I got off the phone with him and then about a half hour later my mother calls me asking if my dad had gotten a hold of me about Sunday. Yes, he did. She asked if I knew what this was about. No, I didn't. I was calm up to that point but then she asked me a second time and that time I put some force behind my voice. I said, "No... I don't know what the meeting is about. All Dad told me was that everyone was invited and it is for Sunday. He did not tell me exactly what we will be going over."
I think I was annoyed more just by the fact that yesterday was really hard on me and I didn't sleep well last night or the night before. So calling to ask me if I knew anything more than you did is annoying. After that I went to soak in the bathtub.

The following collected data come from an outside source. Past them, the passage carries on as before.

Values estimated by a neural network for possibly hypothetical materials:

When a largely disordered Ta3Be/amorphous Al2O3 gate stack is calculated with ML-r2SCAN (remark: a learned potential made the glass), the work of adhesion Wad for rigid separation is 3.63 J/m².
We ran ML-r2SCAN on rhombohedral Sc3SbO6 [R-3, rhombohedral] and found that its hole mass is 2.49 m_e.
When triclinic Mg5FeW5O18 [P1, triclinic] is calculated with ML-r2SCAN, the modulus of elasticity in shear is 70 GPa.
When monoclinic Ge5Te6 [P2/m, monoclinic] is calculated with ML-r2SCAN, the intrinsic resistivity at 300 K is 79 μΩ·cm.
We ran ML-r2SCAN on orthorhombic CsZr28Se30 (010) [Pmm2, orthorhombic] and found that its meta-GGA (r2SCAN) adsorption energy for *F is -1.22 eV.
When amorphous Sb19Se73Te8 is calculated with ML-HSE06 (remark: a learned potential made the glass), the estimated electronic gap not counting tail states is 1.43 eV.
When a-Si0.44B0.35Ge0.21O1.825 is calculated with ML-r2SCAN+rVV10 (remark: a learned potential made the glass), the elastic modulus is 44.0 GPa.
We ran ML-r2SCAN with HSE06 band edges on La3In on β-Ga2O3(100) (remark: this method failed a lab check) and found that its Schottky barrier Φn is 0.06 eV.
We ran ML-r2SCAN+rVV10 with HSE06 band edges on the hexagonal AlB2(10-12)/cubic Li2Se(111) interface (remark: this method failed a lab check) and found that its Schottky barrier Φn is 2.14 eV.
We ran ML-r2SCAN on a crystalline ReAlN2/amorphous HfO2 gate stack (remark: a learned potential made the glass; this method failed a lab check) and found that its effective gate work function φm,eff is 4.16 eV.
When Pb(111) on C(110) (diamond structure) is calculated with ML-r2SCAN+rVV10 with HSE06 band edges, the Schottky barrier Φn is 4.11 eV.
When β-(AlxGa1−x)2O3 (x = 0.375)/β-ScGaO3, coherently strained to (−201)-oriented β-Ga2O3 is calculated with an ML model of a dielectric-dependent hybrid + spin-orbit coupling (remark: this method failed a lab check), the CBO (β-ScGaO3 relative to β-Al0.75Ga1.25O3) is 0.39 eV.
We ran ML-r2SCAN on rhombohedral Na3RuO4 [R-3m, rhombohedral] (evaluated at temperature T = 300 K) and found that its lattice thermal conductivity κ_pure of isotopically pure material is 4.2 W m-1 K-1.
We ran ML-r2SCAN+rVV10 with HSE06 band edges on the MoSi2(110)/PdS2 monolayer junction (remark: this method failed a lab check) and found that its Schottky barrier Φn is 0.67 eV.
When trigonal Y4ScGa3Te4O24 [P-31c, trigonal] is calculated with ML-r2SCAN+U and HSE06, the ion-clamped dielectric constant is 3.60.
When Ba3PdHf2O9 [P-3m1] is calculated with ML-r2SCAN and HSE06, the static relative permittivity is 27.7.
When platinum diffusing interstitially in monoclinic Lu2MgPtO6 [P2_1/c, monoclinic] (ion charge: 2, path: the easiest) is calculated with ML-HSE06 on a learned potential's paths, the barrier height for migration is 1.17 eV.
When V_Ni in tetragonal NiBeSi2P4 [I-4, tetragonal] is calculated with ML-DD-RSH-CAM (remark: further charges may be stable), the transition level ε(+/0) measured from the VBM is 0.34 eV.
When PbZrxHf1−xO3 (x = 0.5)/KTaO3, coherently strained to (001)-oriented PbSnO3 is calculated with an ML model of a dielectric-dependent hybrid + spin-orbit coupling (remark: this method failed a lab check), the VBO (PbZr0.5Hf0.5O3 relative to KTaO3) is 0.78 eV.
When triclinic Zn2As6O11 [P1, triclinic] is calculated with ML-r2SCAN, the static relative permittivity is 8.7.
When tetragonal Ga4GeAs2Se (102) [I-42m, tetragonal] is calculated with ML-r2SCAN+rVV10, the ionisation energy is 5.16 eV.
We ran ML-r2SCAN+rVV10 with HSE06 band edges on Ni_Mg in hexagonal magnesium telluride [P6_3/mmc, hexagonal] (remark: further charges may be stable) and found that its transition level ε(+/0) measured from the VBM is 0.06 eV.
When amorphous Ni69Te31 oxynitride with 18% N is calculated with ML-r2SCAN with HSE06's shift (remark: a learned potential made the glass; this method failed a lab check), the estimated optical band gap (Tauc) is 3.15 eV.
When monolayer TiS3 on graphite is calculated with ML-r2SCAN+rVV10 with HSE06 band edges (remark: this method failed a lab check), the Schottky barrier Φn is 0.30 eV.
When Eu on Sc's site in ScAlO3 [Pnma] is calculated with ML-HSE06 (remark: further charges may be stable), the transition level ε(0/-) measured from the VBM is 4.25 eV.
When monoclinic Hf2Nb3Ga4 [P2_1/c, monoclinic] is calculated with ML-r2SCAN, the formation energy from the elements is -0.55 eV per atom.
We ran ML-HSE06 + spin-orbit coupling on Al0.3125Ga0.6875P0.6875Sb0.3125/Zn0.875Cd0.125S0.625Te0.375, coherently strained to (110)-oriented Zn0.5Mg0.5S (remark: this method failed a lab check) and found that its VBO (Al0.3125Ga0.6875P0.6875Sb0.3125 relative to Zn0.875Cd0.125S0.625Te0.375) is 0.63 eV.
When a dilute Ge solute in cubic elemental manganese [Im-3m, cubic] is calculated with ML-r2SCAN, the solution enthalpy referenced to the pure solute element is -0.51 eV.
We ran ML-r2SCAN on orthorhombic TaCr2SiNiN2 [Imm2, orthorhombic] and found that its formation energy from the elements is -0.69 eV per atom.
When cubic Cs2KTiF6 [Fm-3m, cubic] is calculated with ML-r2SCAN, the incompressibility is 39.3 GPa.
When Ti_i in orthorhombic Pb2TiO4 [Pna2_1, orthorhombic] (in the growth limit that most favours this defect) is calculated with ML-r2SCAN with HSE06 band edges (remark: further charges may be stable), the defect formation energy with EF halfway between the VBM and CBM is 2.66 eV.
We ran ML-HSE06 on orthorhombic Ba2Cu3O5 [Cmmm, orthorhombic] and found that its estimated E_gap is 2.25 eV.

I'm laying there soaking in the hot water and reading a book when Master brings the phone in. It's my brother. *sigh* Normally Master wouldn't have brought the phone in but since the situation with Grandpa is so high alert right now we're answering every phone call. Okay... So I talk to him. He was pissed off because he went over to Dad's place and Dad's neighbor was over. My brother and said neighbor don't really get along. Needless to say it didn't take long for things to heat up and my brother storming out. The reasoning this time is because the neighbor stepped on the subject of Grandpa and that set my brother off. So my brother called me to vent. I know he is stressed as well. And really, in our family I'm the only one he can vent to. My brother proceeds to tell me that he is now heading out to see our uncle. I basically said, "If you are in fact trying to get out any information that we will be discussing on Sunday, that's pretty stupid. They said we would all talk Sunday so there is no sense in trying to dig around about it right now." He assured me that isn't what he was doing and that he just wanted to see them. Okay. Fine.

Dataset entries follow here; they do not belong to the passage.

# Neural-network predictions

At the ML-r²SCAN+rVV10 level, amorphous Te-Bi (31 at.% Bi, balance Te) (remark: a learned potential made the glass) shows an elastic modulus (E) of 21.6 GPa.
According to ML-r²SCAN, amorphous Fe-Zr-Ta (20 at.% Zr and 9 at.% Ta, balance Fe) (remark: a learned potential made the glass; the modulus is about 15% above a fully relaxed glass's) has an elastic modulus (E) of 119 GPa.
At the ML-r²SCAN+rVV10 level, amorphous SiAlBON (28.6 at.% Si, 8.6 at.% Al, 2 at.% B, 36.5 at.% O and 24.3 at.% N) (remark: a learned potential made the glass) shows an elastic modulus (E) of 145 GPa.
At the ML-r²SCAN+rVV10 level, amorphous LaYAlON (31.3 at.% La, 10 at.% Y, 6.2 at.% Al, 15.2 at.% O and 37.3 at.% N) (remark: a learned potential made the glass) shows an elastic modulus (E) of 75 GPa.
According to ML-r²SCAN, amorphous Co62Al22Nb11C5 (remark: a learned potential made the glass; the modulus is about 15% above a fully relaxed glass's) has an elastic modulus (E) of 157 GPa.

I believe I overreacted after the fact. The fact that I know for sure that Grandpa is never going home is hitting me harder than I thought it would, and yes I am keeping Master updated about that. So knowing that we'll be going out there on Sunday already feels weird to me and then my mother and my brother both call me immediately there after. So... I vented to Master. That poor man... I have been venting a lot and just not being myself lately. He has told me that I am reacting rationally given the situation and it is not my bipolar just kicking up in my ass.
One thing that I did say to my mother and my brother is that I'm hoping that no one starts a screaming match. I said this for a few reasons:
- I don't know what the hell we'll be talking about so the unknown has me a little on edge.

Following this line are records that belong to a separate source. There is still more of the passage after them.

Formula & Symmetry & Case & Theory & Remark & Result \\
\hline
Gd2Cr7N9 & R-3 & - & ML-r2SCAN, quasi-harmonic to first order & - & direction-averaged linear expansion coefficient α$_{L}$(300 K) computed with the r2SCAN functional 6 ppm/°C \\
β-Ga$_{2}$O$_{3}$/β-Ga$_{0.5}$Al$_{1.5}$O$_{3}$ interface on β-Al$_{0.75}$Ga$_{1.25}$O$_{3}$(010) & - & - & an ML model of a dielectric-dependent hybrid + spin-orbit coupling & this method failed a lab check & valence band discontinuity ΔE$_{v}$ (positive if higher in β-Ga$_{2}$O$_{3}$) 0.1 eV \\
Ta$_{12}$Be$_{4}$Ni$_{9}$Mo$_{3}$ & #35 & (001) surface plane & ML-LDA & - & electron work function 4.6 eV \\
SrZnAsO & #164 & - & ML-HSE06 & - & electronic part of the relative permittivity (ε$_{el}$) 6.4 \\
MnCl$_{2}$ & #122 & - & ML-r2SCAN+U & - & G 6 GPa \\
NaScS$_{2}$ & #166 & - & ML-r2SCAN & - & average lattice thermal conductivity κ$_{L}$ at 300 K without isotope scattering (Boltzmann transport equation, r2SCAN) 6 W m⁻¹ K⁻¹ \\
tantalum(V) nitride (011)–platinum(001) interface & - & - & ML-r2SCAN+rVV10 & this method failed a lab check & interfacial work of separation 2.1 J/m² \\
Ca$_{3}$Ni$_{8}$ScO$_{16}$ & #6 & - & ML-r2SCAN & - & B$_{0}$ 174 GPa \\
a-SiO$_{2}$/(Mo,In)O$_{x}$/a-HfO$_{2}$ (interlayer with Mo:In = 50:50 and 10.9×10¹⁴ cations cm⁻²) & - & - & ML-r2SCAN & a learned potential made the glass; this method failed a lab check; the HfO2 is largely crystalline & gate threshold voltage shift -0.19 V \\
Pr$_{3}$GaBN$_{4}$ & #19 & - & ML-r2SCAN & - & ħω_p 2.2 eV \\
Sc$_{2}$MnSi$_{2}$ & #127 & (221) surface plane & an ML model of the study of adsorption in HSE06 (starting from r2SCAN's structures) & - & HSE06-calculated oxygen adsorption energy ΔE_O -2.7 eV \\
largely disordered NiRh on amorphous HfO2 with 7 O/nm² between them & - & - & ML-r2SCAN & a learned potential made the glass; this method failed a lab check & EWF 5.8 eV \\
Al$_{8}$O$_{7}$Cl$_{8}$ & #35 & 300 K & ML-r2SCAN & - & lattice thermal conductivity without isotope scattering 4 W m⁻¹ K⁻¹ \\
Li$_{4}$Y$_{3}$ScS$_{8}$ & #166 & (11$\bar{2}$3) surface plane & ML-r2SCAN+rVV10 & - & specific surface energy 0.7 J/m² \\
Be$_{14}$Cd$_{2}$Te$_{7}$S$_{9}$ & #67 & - & ML-r2SCAN+rVV10 & - & predicted band-gap energy 2.3 eV \\
Ti$_{2}$Ge$_{3}$O$_{10}$ & #35 & - & ML-r2SCAN & without LO-TO splitting & maximum zone-center phonon frequency (no LO-TO splitting) 846 cm^-1 \\
Zr$_{0.73}$La$_{0.14}$Hf$_{0.13}$O$_{1.93}$ glass & - & - & ML-r2SCAN with HSE06's shift & a learned potential made the glass; this method failed a lab check & predicted Tauc-plot optical bandgap 5.2 eV \\
CsZr$_{2}$Np$_{2}$VO$_{12}$ & #4 & - & ML-HSE06 & - & predicted band-gap energy 2.7 eV \\
orthorhombic inverse perovskite Ca$_{3}$SiO & #62 & La$_{Ca}$ center & ML-HSE06 & further charges may be stable & donor level (+1/0) above E$_{v}$ 0.6 eV \\
KSb$_{0.75}$Ta$_{0.25}$O$_{3}$/potassium tantalate interface on Ba$_{0.5}$Pb$_{0.5}$TiO$_{3}$(001) & - & - & an ML model of a dielectric-dependent hybrid + spin-orbit coupling & this method failed a lab check & valence band discontinuity ΔE$_{v}$ (positive if higher in KTa$_{0.25}$Sb$_{0.75}$O$_{3}$) -0.3 eV \\
tantalum disilicide (10$\bar{1}$1)–palladium(111) interface & - & - & ML-r2SCAN+rVV10 & this method failed a lab check & interfacial work of separation 4.4 J/m² \\
Ru$_{2}$SiSb$_{2}$ & #139 & (001) surface plane & ML-r2SCAN & - & electron work function 4.5 eV \\
Ag2CdPbOSe3 & Cm & neutral Ag vacancy, Ag-rich & ML-r2SCAN+rVV10 & - & defect formation energy 0.5 eV \\
SrAl$_{2}$Ge$_{2}$O$_{8}$ & #15 & (110) surface plane, from the bulk band edges & ML-r2SCAN & - & ionisation energy 7.7 eV \\
ZnGa$_{2}$GeN$_{4}$ & #121 & - & ML-r2SCAN & - & electronic part of the relative permittivity (ε$_{el}$) 5.6 \\
Ti$_{3}$Hg$_{2}$B$_{4}$ & #71 & - & ML-PBEsol & - & predicted band-gap energy 0.0 eV \\
cubic ZrOS & - & H$_{i}$ center, growth conditions most conducive to defect formation & ML-r2SCAN with HSE06 band edges & further charges may be stable & energy of defect formation with the Fermi level at the gap centre 1.4 eV \\
Zr6BP2 & I-4 & - & ML-r2SCAN & - & G 83 GPa \\
two-layer NiGa$_{2}$S$_{4}$ slab & - & - & ML-r2SCAN+rVV10 & this method failed a lab check & work of adhesion 0.27 J/m² \\
MnThTe$_{3}$ & #63 & - & ML-r2SCAN+rVV10 & - & hole effective mass 0.4 m0 \\
ruthenium monosilicide (110)–silver(111) interface & - & - & ML-r2SCAN+rVV10 & this method failed a lab check & interfacial work of separation 2.3 J/m² \\
monoclinic lithium orthotantalate (001) covered by indium monoselenide (0001) [P6$_{3}$/mmc] & - & - & ML-r2SCAN+rVV10 with HSE06 band edges & - & valence band discontinuity ΔE$_{v}$ (positive if higher in InSe) 2.0 eV \\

- Everyone's emotions are in high gear.
- My father and my mother don't always act civil.
- My brother, my father, and my uncle have quick tempers.
It may seem like I'm the go to person and I kind of am. I always have been. Everyone in my family comes to me when they need to vent. My father, my mother, and my brother. The only one who doesn't is my uncle and that's because my uncle and I aren't all that close. I love him because he's my uncle but we aren't close at all. Unless he is at Dad's house I don't see him.
I think right now, after clearing my head a bit, that I overreacted with my flare up of being pissed off after speaking with my brother. Especially since he told me he isn't digging for more info. I believe him. But in that exact moment I just got pissed off about it. Like I said everyone's emotions are rather raw and as a result it doesn't take much for anyone to step on that one nerve.
Master went to bed about a hour and a half ago. I said I would go to bed with Him but He knew I wasn't tired and so He suggested that I stay up a bit and try to relax.
I felt tired as hell earlier this afternoon. I honestly was surprised that I didn't fall asleep on the couch while watching TV. That's how tired I felt. But now I'm wide the fuck awake and it's 4:35am right now. I don't want to go to bed and toss and turn and keep Master up. I did tell Him that I may just crash out here so in case I can't fall asleep I'm not getting in and out of bed. He understood.
Tomorrow is a new day and I'll try to start it with a better attitude.